Remix.run Logo
rlupi 2 months ago

Almost 8 years ago, when I was working as a Monitoring SRE at Google, I wrote a proposal to use compressed sensing to reduce storage and transmission costs from linear to logarithmic. (The proposal is also available publicly, as a defensive publication, after lawyers complicated it beyond recognition https://www.tdcommons.org/dpubs_series/954/)

I believe it should be possible now, with AI, to train online tiny models of how systems behave in production and then ship those those models to the edge to use to compress wide-event and metrics data. Capturing higher-level behavior can also be very powerful for anomaly and outlier detection.

For systems that can afford the compute cost (I/O or network bound), this approach may be useful.

This approach should work particularly well for mobile observability.

pas 2 months ago | parent | next [-]

I guess many people had this idea! (My thesis proposal around ~2011-2012 was almost the same [endpoint and service specific models to filter/act/remediate], but turned out to be a bit too big of a bite.)

The LHC already used a hierarchical filtering/aggregation before, that probably inspired some of it - at least in my case.

killme2008 2 months ago | parent | prev | next [-]

Interesting idea. Edge AI for initial anomaly detection before sending data to the central system makes sense. However, how do we handle global-level anomalies that require a broader perspective?

rlupi 2 months ago | parent [-]

Centrally. If your system have K finite modes of behavior (degrees of freedom), then you can compress it as some combination of these effects.

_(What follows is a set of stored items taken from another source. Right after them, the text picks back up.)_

Relaxed surfaces of Cu3VS4 (P-43m)

Miller indices refer to the conventional cell with roughly a = 5.4 Å. A slab's termination, or an adsorbate's site, needn't be the most stable one. Unless it was free, the lattice is the bulk crystal's, which may come from another functional.

A (100) slab (18 Cu, 24 S and 6 V atoms), relaxed in r2SCAN:
48
Lattice="7.6048 0 0 0 7.6048 0 0 0 30.6922" pbc="T T F"
Cu 3.802 0 7.544
S 1.969 0 8.709
S 5.636 0 8.709
S 1.787 3.802 8.685
S 5.818 3.802 8.685
V 0 3.802 9.917
V 3.802 0 10.023
Cu 1.925 1.936 9.97
Cu 5.68 1.936 9.97
Cu 1.925 5.669 9.97
Cu 5.68 5.669 9.97
S 0 2.003 11.22
S 0 5.602 11.22
S 3.802 1.801 11.265
S 3.802 5.804 11.265
Cu 0 3.802 12.634
Cu 3.802 0 12.681
S 2.003 0 14.088
S 5.602 0 14.088
S 1.8 3.802 14.06
S 5.805 3.802 14.06
Cu 1.91 1.91 15.346
Cu 5.695 1.91 15.346
V 0 3.802 15.329
Cu 1.91 5.695 15.346
Cu 5.695 5.695 15.346
V 3.802 0 15.363
S 3.802 1.8 16.632
S 0 2.003 16.604
S 0 5.602 16.604
S 3.802 5.805 16.632
Cu 0 3.802 18.011
Cu 3.802 0 18.058
S 1.801 3.802 19.427
S 5.804 3.802 19.427
S 2.003 0 19.472
S 5.602 0 19.472
Cu 1.936 1.925 20.722
Cu 5.669 1.925 20.722
V 0 3.802 20.669
Cu 1.936 5.68 20.722
Cu 5.669 5.68 20.722
V 3.802 0 20.775
S 3.802 1.787 22.008
S 0 1.969 21.983
S 0 5.636 21.983
S 3.802 5.818 22.008
Cu 0 3.802 23.148

A (100) slab (9 Cu, 12 S and 3 V atoms), relaxed in r2SCAN with the first 8 atoms held:
24
Lattice="5.3774 0 0 0 5.3774 0 0 0 29.2758" pbc="T T F"
S 1.416 1.416 12.657
S 3.961 3.961 12.657
Cu 2.689 0 13.93
Cu 0 2.689 13.93
V 2.689 2.689 13.93
S 3.961 1.416 15.202
S 1.416 3.961 15.202
Cu 2.689 2.689 16.618
S 1.442 1.442 7.31
S 3.935 3.935 7.31
Cu 2.689 0 8.545
Cu 0 2.689 8.545
V 2.689 2.689 8.548
S 3.964 1.413 9.839
S 1.413 3.964 9.839
Cu 2.689 2.689 11.242
S 1.415 1.415 18.049
S 3.963 3.963 18.049
Cu 2.689 0 19.341
Cu 0 2.689 19.341
V 2.689 2.689 19.289
S 3.984 1.393 20.641
S 1.393 3.984 20.641
Cu 2.689 2.689 21.8

A (111) slab (12 Cu, 16 S and 4 V atoms), relaxed in r2SCAN with the first 16 atoms held:
32
Lattice="7.6048 0 0 3.8024 6.5859 0 0 0 25.4262" pbc="T T F"
V 7.605 4.391 10.385
S 7.605 2.313 11.119
S 5.806 5.429 11.119
S 9.404 5.429 11.119
S 3.802 2.195 11.286
Cu 3.802 0 11.937
Cu 1.901 3.293 11.937
Cu 5.704 3.293 11.937
V 3.802 2.195 13.489
S 3.802 0.118 14.224
S 2.003 3.234 14.224
S 5.602 3.234 14.224
S 0 0 14.39
Cu 1.901 1.098 15.042
Cu 5.704 1.098 15.042
Cu 3.802 4.391 15.042
V 0 0 7.33
S 1.765 1.019 7.957
S 5.84 1.019 7.957
S 3.802 4.548 7.957
S 7.605 4.391 8.181
Cu 7.605 2.184 8.834
Cu 5.694 5.494 8.834
Cu 9.516 5.494 8.834
V 0 0 16.603
S 1.804 1.041 17.335
S 5.801 1.041 17.335
S 3.802 4.503 17.335
Cu 7.605 2.329 17.798
Cu 5.819 5.422 17.798
Cu 9.39 5.422 17.798
S 7.605 4.391 18.471

A (211) slab (15 Cu, 20 S and 5 V atoms), relaxed in r2SCAN with the first 16 atoms held:
40
Lattice="7.6048 0 0 0 9.3139 0 0 0 24.4389" pbc="T T F"
S 2.003 5.392 10.514
S 5.602 5.392 10.514
Cu 1.901 3.105 10.573
Cu 5.704 3.105 10.573
V 0 1.552 11.671
Cu 3.802 6.209 11.671
S 0 8.663 11.671
S 3.802 8.496 11.788
S 1.799 2.287 12.709
S 5.806 2.287 12.709
Cu 1.901 0 12.768
Cu 5.704 0 12.768
Cu 0 3.105 13.866
S 3.802 5.558 13.866
V 3.802 7.762 13.866
S 0 5.392 13.984
S 0 5.587 7.218
V 0 7.729 7.33
S 3.802 5.384 7.359
Cu 3.802 3.208 7.496
S 1.775 8.49 8.245
S 5.829 8.49 8.245
Cu 1.889 6.193 8.371
Cu 5.715 6.193 8.371
S 3.802 2.405 9.513
V 3.802 4.667 9.501
Cu 0 9.296 9.469
S 0 2.284 9.583
S 2.015 8.512 14.911
S 5.59 8.512 14.911
Cu 1.911 6.198 14.984
Cu 5.693 6.198 14.984
Cu 3.802 0.217 15.785
S 0 2.438 16.064
V 0 4.653 16.087
Cu 2.097 3.146 16.76
Cu 5.508 3.146 16.76
S 1.806 5.326 17.072
S 5.798 5.326 17.072
S 3.802 1.865 17.173

A (311) slab (21 Cu, 28 S and 7 V atoms), relaxed in r2SCAN with the first 21 atoms held:
56
Lattice="7.6048 0 0 3.8024 12.6111 0 0 0 25.8225" pbc="T T F"
S 7.605 1.085 10.61
V 3.802 3.439 10.906
Cu 1.901 1.72 11.717
Cu 5.704 1.72 11.717
Cu 7.605 8.025 11.717
S 2.003 3.982 12.057
S 5.602 3.982 12.057
S 3.802 10.441 12.144
S 7.605 10.257 12.231
V 0 0 12.528
Cu 3.802 4.586 13.338
Cu 5.704 10.891 13.338
Cu 9.506 10.891 13.338
S 1.799 0.542 13.678
S 5.806 0.542 13.678
S 7.605 7.002 13.765
S 3.802 6.817 13.852
V 7.605 9.172 14.149
Cu 7.605 1.146 14.96
Cu 5.704 7.452 14.96
Cu 9.506 7.452 14.96
S 3.802 8.227 7.269
S 7.605 7.955 7.38
V 3.802 10.302 7.712
Cu 5.719 8.619 8.475
Cu 9.49 8.619 8.475
Cu 3.802 2.369 8.678
S 5.569 10.888 8.754
S 9.64 10.888 8.754
S 3.802 4.534 8.949
S 7.605 4.721 8.867
V 7.605 6.864 9.245
Cu 1.87 5.133 10.086
Cu 5.734 5.133 10.086
Cu 3.802 11.458 10.092
S 5.805 7.406 10.428
S 9.404 7.406 10.428
S 3.802 1.216 10.527
S 5.818 9.74 15.314
S 9.391 9.74 15.314
S 3.802 3.544 15.367
S 7.605 3.374 15.483
V 3.802 5.696 15.743
Cu 7.605 10.61 16.356
Cu 1.925 3.948 16.604
Cu 5.68 3.948 16.604
S 1.968 6.241 16.928
S 5.637 6.241 16.928
S 7.605 0.066 16.968
V 7.605 2.242 17.413
Cu 2.053 0.603 17.799
Cu 5.552 0.603 17.799
Cu 3.802 6.757 17.984
S 7.605 11.946 18.064
S 1.821 2.703 18.499
S 5.783 2.703 18.499
Relaxed structures: amorphous Sn49Ga29In22 oxide

A learned potential made each cell by melting and quenching, and DFT then relaxed it at 0 K.

A cell of the glass, with its volume free (Ga10In8O61Sn17), relaxed in r2SCAN+rVV10:
96
Lattice="10.7406 0 0 0 10.7406 0 0 0 10.7406" pbc="T T T"
O 10.387 4.451 0.007
O 6.53 10.302 0.007
Sn 3.509 2.53 0.079
O 1.829 1.171 0.239
Ga 5.776 5.016 0.388
O 0.542 7.305 0.469
O 5.666 6.878 0.563
O 8.597 7.897 0.767
O 7.578 5.322 0.932
In 1.377 5.469 0.939
O 9.197 10.563 0.948
O 4.077 9.132 0.959
O 2.23 3.544 1.304
O 3.137 6.598 1.385
Sn 10.306 8.833 1.354
O 4.622 1.581 1.483
O 7.536 2.787 1.516
O 10.068 2.368 1.571
Sn 9.105 4.144 1.566
Ga 1.106 2.105 1.713
Sn 5.486 10.412 1.766
O 4.893 4.295 1.907
Ga 8.544 1.182 2.02
Sn 7.166 7.093 1.957
O 1.245 9.549 2.208
O 10.615 5.419 2.37
Ga 2.932 8.861 2.432
O 6.592 8.894 2.747
O 6.779 0.847 2.819
Sn 5.785 2.718 2.8
Ga 4.139 5.847 2.824
O 1.438 1.335 3.312
O 9.679 9.246 3.3
O 4.087 10.149 3.302
O 5.856 6.263 3.364
O 8.461 6.96 3.529
Ga 0.205 10.64 3.636
O 8.826 4.144 3.65
O 9.46 1.114 3.773
O 3.463 7.742 3.869
O 3.032 5.233 4.191
Sn 10.119 5.683 4.268
O 4.517 2.038 4.35
Sn 8 8.948 4.416
O 6.554 3.538 4.535
Ga 9.64 2.756 4.633
In 2.931 0.626 4.65
O 0.63 7.15 4.911
In 5.082 8.948 4.914
O 0.323 3.923 4.972
O 1.173 9.996 5.035
In 6.933 5.592 5.083
O 6.718 10.348 5.148
In 6.423 1.633 5.445
In 2.462 3.717 5.462
Sn 2.615 6.816 5.487
O 6.752 7.776 5.555
O 8.926 6.014 5.818
O 9.134 9.57 6.007
O 8.616 2.099 6.117
O 2.146 1.86 6.168
O 3.943 10.246 6.151
Sn 0.179 8.727 6.283
O 4.345 7.514 6.506
O 2.131 5.385 6.81
O 1.937 8.125 6.921
O 4.161 3.777 7.004
Sn 9.326 0.675 7.237
O 5.778 1.386 7.349
O 6.754 5.659 7.267
In 3.677 1.804 7.588
O 0.178 10.338 7.598
Sn 8.709 6.211 7.778
Ga 5.921 7.305 7.752
Sn 3.418 9.127 7.756
O 9.549 4.459 8.048
O 10.376 7.442 7.964
Sn 3.42 4.986 8.413
O 5.317 9.157 8.444
O 2.642 0.102 8.457
O 8.016 0.083 8.589
O 7.627 7.695 8.658
O 10.475 1.836 8.754
Sn 6.016 0.26 8.941
O 2.298 3.147 9.019
Sn 0.346 3.816 9.031
O 4.549 6.577 8.977
Sn 0.927 0.287 9.406
O 1.65 5.617 9.429
Ga 0.901 7.519 9.39
O 4.548 1.443 9.541
O 2.62 8.3 9.494
O 4.551 4.154 10.045
In 8.324 9.27 9.985
O 10.678 9.387 10.01
Ga 4.018 7.564 10.62

A cell of the glass, with its volume free (Ga11In7O63Sn18), relaxed in r2SCAN+rVV10:
99
Lattice="10.7221 0 0 0 10.7221 0 0 0 10.7221" pbc="T T T"
Ga 5.132 7.146 -0.001
O 9.269 4.749 0.087
O 7.723 8.727 0.053
Sn 7.323 4.399 0.217
O 0.731 6.18 0.226
O 3.829 1.019 0.382
O 3.637 6.136 0.528
Ga 7.731 10.47 0.481
O 2.397 3.515 0.683
O 3.338 8.909 0.69
Sn 5.68 1.741 0.776
In 9.406 7.82 0.843
O 1.401 0.565 0.967
O 7.404 2.631 1.281
Ga 3.976 4.437 1.329
Sn 2.083 7.252 1.346
O 0.526 8.692 1.325
O 9.132 0.485 1.4
In 10.521 4.915 1.787
O 5.549 7.688 1.781
O 6.257 10.627 1.827
Sn 2.621 1.835 1.959
O 6.902 5.036 2.085
O 4.639 2.711 2.215
Sn 0.036 10.479 2.314
O 9.278 6.524 2.397
Sn 4.492 9.328 2.448
O 1.516 5.711 2.675
O 8.827 9.186 2.845
O 9.721 3.452 3.02
Ga 5.818 6.202 2.955
O 3.464 0.273 3.079
O 4.219 5.229 3.093
O 3.041 7.96 3.108
O 0.832 1.446 3.298
In 7.684 3.417 3.326
O 2.721 2.974 3.659
Sn 7.484 10.598 3.654
O 1.09 9.731 3.874
O 6.682 1.656 3.959
Sn 8.931 7.568 4.084
O 5.686 9.494 4.096
Sn 2.472 4.857 4.238
O 6.844 7.002 4.254
In 4.884 2.715 4.397
Ga 1.887 8.12 4.64
O 9.276 0.727 4.652
Sn 10.421 2.547 4.732
O 6.347 4.331 4.714
Sn 2.291 0.319 4.813
O 0.079 7.601 4.817
O 0.704 4.286 5.17
O 9.075 5.873 5.159
O 7.996 9.25 5.281
O 2.2 6.394 5.491
O 3.898 1.283 5.634
O 8.709 3.277 5.674
Sn 6.154 8.264 5.68
Ga 0.178 5.985 5.81
O 2.809 9.301 5.828
O 3.573 4.028 5.875
O 1.257 1.645 5.992
Sn 7.543 5.175 6.222
O 4.47 7.2 6.433
Sn 8.985 10.608 6.573
O 0.275 9.974 6.72
Ga 4.102 5.472 6.947
O 7.297 7.122 6.891
O 7.372 1.03 7.017
Ga 3.254 2.434 6.954
O 5.512 9.546 7.001
O 5.855 4.916 7.353
O 0.211 6.656 7.528
O 9.84 1.387 7.743
Sn 3.748 8.69 7.68
Ga 0.845 0.9 7.804
In 8.418 2.777 7.775
O 4.843 2.356 7.922
O 8.751 4.888 7.886
In 5.711 0.526 8.135
O 8.841 9.262 8.058
Sn 0.143 8.613 8.243
O 2.219 2.036 8.464
O 3.544 4.681 8.605
O 3.687 10.494 8.595
Ga 5.368 3.867 8.811
O 2.124 8.221 8.774
O 0.554 3.952 8.872
In 7.401 7.814 8.857
Sn 10.254 5.546 9.16
O 5.175 8.093 9.163
O 7.108 3.252 9.281
O 0.758 10.382 9.272
Ga 2.2 3.663 9.498
O 9.59 7.408 9.524
O 6.59 0.638 10.041
O 6.647 6.142 10.144
Sn 2.536 10.352 10.232
O 5.18 3.765 10.721

A cell of the glass, with its volume free (Ga10In8O61Sn17), relaxed in r2SCAN+rVV10:
96
Lattice="10.61 0 0 0 10.61 0 0 0 10.61" pbc="T T T"
O 7.971 0.042 0.004
O 3.828 2.282 0.063
In 3.412 8.279 0.263
O 1.345 4.205 0.495
O 9.406 7.964 0.599
In 2.342 1.002 0.717
Sn 9.749 9.983 0.696
Sn 6.101 0.355 0.814
O 9.656 2.087 1.122
In 0.369 6.484 1.136
Ga 4.851 4.981 1.3
O 4.549 6.794 1.513
O 0.897 10.325 1.649
In 6.672 7.241 1.931
O 4.366 0.564 1.962
O 6.551 4.995 1.987
O 6.46 9.312 2.039
O 6.725 1.755 2.14
Ga 2.1 4.04 2.261
O 3.085 8.711 2.347
O 2.053 5.954 2.392
O 2.31 2.125 2.537
O 3.986 4.034 2.572
O 9.112 10.25 2.574
Sn 8.609 1.592 2.843
O 9.976 6.21 2.874
Sn 4.319 2.122 3.297
In 4.81 9.503 3.296
Sn 3.361 7.018 3.427
O 8.748 3.618 3.474
Ga 0.434 10.2 3.503
O 1.093 3.883 3.835
O 7.708 6.568 3.762
Sn 7.056 4.553 3.872
Ga 10.169 4.751 3.948
O 5.403 7.495 3.86
O 10.352 1.386 4.078
O 0.203 8.573 4.24
Ga 9.419 7.435 4.291
O 5.785 3.068 4.418
O 1.949 0.315 4.553
Ga 1.501 2.189 4.557
O 4.754 0.466 4.652
O 7.94 0.909 4.74
O 3.347 8.511 5.038
O 3.289 2.651 5.06
O 3.411 5.877 5.099
O 10.027 5.874 5.443
Ga 6.608 7.206 5.355
O 8.21 8.176 5.623
O 6.54 5.266 5.734
In 4.418 4.184 5.927
In 6.297 1.171 5.958
Sn 9.486 1.46 6.005
Sn 3.208 10.339 5.995
O 8.433 3.183 6.108
O 0.575 2.601 6.28
Sn 3.497 7.197 6.729
O 5.481 7.932 6.683
O 10.524 10.45 6.746
O 5.684 2.808 7.17
O 4.991 10.546 7.191
Sn 10.504 5.87 7.337
O 2.46 8.927 7.346
In 8.976 9.163 7.276
O 7.964 0.569 7.366
O 2.429 0.911 7.498
O 4.527 5.57 7.518
O 1.902 6.15 7.529
Sn 7.483 3.989 7.584
Ga 1.516 2.532 7.879
O 8.502 5.657 7.937
O 3.046 3.561 8.192
O 10.098 7.586 8.286
Sn 5.596 9.072 8.419
Sn 1.247 10.158 8.444
O 0.49 4.309 8.541
O 7.519 8.533 8.625
O 8.726 2.814 8.926
O 4.308 7.574 8.995
Ga 7.978 1.142 9.148
Sn 4.797 2.838 9.102
O 6.299 4.296 9.164
Ga 5.384 5.992 9.164
O 10.076 10.095 9.317
Sn 2.27 5.153 9.361
O 0.892 1.872 9.54
O 6.185 1.465 9.619
Sn 8.564 6.944 9.62
O 2.364 9.927 10.062
O 4.14 4.933 10.195
Sn 10.179 3.369 10.293
O 1.832 6.889 10.293
O 5.115 9.63 10.277
O 6.72 6.703 10.373
O 9.556 5.354 10.555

Due to Donoh-Tanner Phase transition theorem, you can almost-surely reconstruct a lower dimensional (K-dimensional) manifold immersed in a N-dimensional space with O(k log N) points. For many real world systems, K << N. Now, K is the degree of freedom of your system, N is the size of your sample, or the inverse of the frequency resolution you need to capture anomalies (that's your sampling rate if you were sampling metrics at regular intervals, but here we are not). So you can capture random projections of your system, compare the results to the predictions of a pre-computed compression model of your system and only ship the changes. Low-dimensional projection maintains correlations (and introduces spurious ones), which can be used already in compressed forms for some central anomaly detection (e.g. how many replicas are affected by the same traffic).

remram 2 months ago | parent | prev | next [-]

If you train a model on your filtered data and then use that model to filter the data you'll train on... it might become impossible to know what your data actually represents.

tomrod 2 months ago | parent | prev [-]

How funny, I wrote a use case for something similar last week. It's is ridiculously simple to build a baseline AI monitor.